# [PROBLEM TO WORK ON]
Your response needs to be the data below, retyped exactly.

# [TASK DATA]

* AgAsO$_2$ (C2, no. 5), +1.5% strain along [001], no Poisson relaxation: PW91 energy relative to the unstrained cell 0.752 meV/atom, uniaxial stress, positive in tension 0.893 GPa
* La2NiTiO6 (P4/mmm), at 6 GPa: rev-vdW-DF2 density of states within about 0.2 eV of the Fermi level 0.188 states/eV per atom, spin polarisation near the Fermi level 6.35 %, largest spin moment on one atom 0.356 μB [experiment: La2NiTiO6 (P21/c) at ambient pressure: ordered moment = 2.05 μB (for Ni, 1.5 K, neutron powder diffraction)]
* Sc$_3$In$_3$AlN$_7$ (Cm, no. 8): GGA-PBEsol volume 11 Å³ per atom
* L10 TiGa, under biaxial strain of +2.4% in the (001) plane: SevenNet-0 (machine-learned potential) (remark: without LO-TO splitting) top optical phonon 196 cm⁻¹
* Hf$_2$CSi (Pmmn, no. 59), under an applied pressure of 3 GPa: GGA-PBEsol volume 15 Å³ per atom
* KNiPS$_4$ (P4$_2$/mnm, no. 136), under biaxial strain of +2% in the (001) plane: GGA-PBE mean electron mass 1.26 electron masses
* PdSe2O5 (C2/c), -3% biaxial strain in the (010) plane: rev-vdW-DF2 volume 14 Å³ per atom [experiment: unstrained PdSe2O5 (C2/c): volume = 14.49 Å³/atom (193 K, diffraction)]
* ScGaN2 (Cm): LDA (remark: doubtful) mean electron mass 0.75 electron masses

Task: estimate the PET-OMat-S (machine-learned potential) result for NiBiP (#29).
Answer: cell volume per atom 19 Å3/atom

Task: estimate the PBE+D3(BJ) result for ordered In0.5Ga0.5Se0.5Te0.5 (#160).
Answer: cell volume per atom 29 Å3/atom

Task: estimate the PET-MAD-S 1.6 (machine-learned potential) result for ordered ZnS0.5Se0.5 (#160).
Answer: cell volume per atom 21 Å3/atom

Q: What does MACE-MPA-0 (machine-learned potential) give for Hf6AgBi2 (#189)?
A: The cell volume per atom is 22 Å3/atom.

# [RESULT]
* AgAsO$_2$ (C2, no. 5), +1.5% strain along [001], no Poisson relaxation: PW91 energy relative to the unstrained cell 0.752 meV/atom, uniaxial stress, positive in tension 0.893 GPa
* La2NiTiO6 (P4/mmm), at 6 GPa: rev-vdW-DF2 density of states within about 0.2 eV of the Fermi level 0.188 states/eV per atom, spin polarisation near the Fermi level 6.35 %, largest spin moment on one atom 0.356 μB [experiment: La2NiTiO6 (P21/c) at ambient pressure: ordered moment = 2.05 μB (for Ni, 1.5 K, neutron powder diffraction)]
* Sc$_3$In$_3$AlN$_7$ (Cm, no. 8): GGA-PBEsol volume 11 Å³ per atom
* L10 TiGa, under biaxial strain of +2.4% in the (001) plane: SevenNet-0 (machine-learned potential) (remark: without LO-TO splitting) top optical phonon 196 cm⁻¹
* Hf$_2$CSi (Pmmn, no. 59), under an applied pressure of 3 GPa: GGA-PBEsol volume 15 Å³ per atom
* KNiPS$_4$ (P4$_2$/mnm, no. 136), under biaxial strain of +2% in the (001) plane: GGA-PBE mean electron mass 1.26 electron masses
* PdSe2O5 (C2/c), -3% biaxial strain in the (010) plane: rev-vdW-DF2 volume 14 Å³ per atom [experiment: unstrained PdSe2O5 (C2/c): volume = 14.49 Å³/atom (193 K, diffraction)]
* ScGaN2 (Cm): LDA (remark: doubtful) mean electron mass 0.75 electron masses

Task: estimate the PET-OMat-S (machine-learned potential) result for NiBiP (#29).
Answer: cell volume per atom 19 Å3/atom

Task: estimate the PBE+D3(BJ) result for ordered In0.5Ga0.5Se0.5Te0.5 (#160).
Answer: cell volume per atom 29 Å3/atom

Task: estimate the PET-MAD-S 1.6 (machine-learned potential) result for ordered ZnS0.5Se0.5 (#160).
Answer: cell volume per atom 21 Å3/atom

Q: What does MACE-MPA-0 (machine-learned potential) give for Hf6AgBi2 (#189)?
A: The cell volume per atom is 22 Å3/atom.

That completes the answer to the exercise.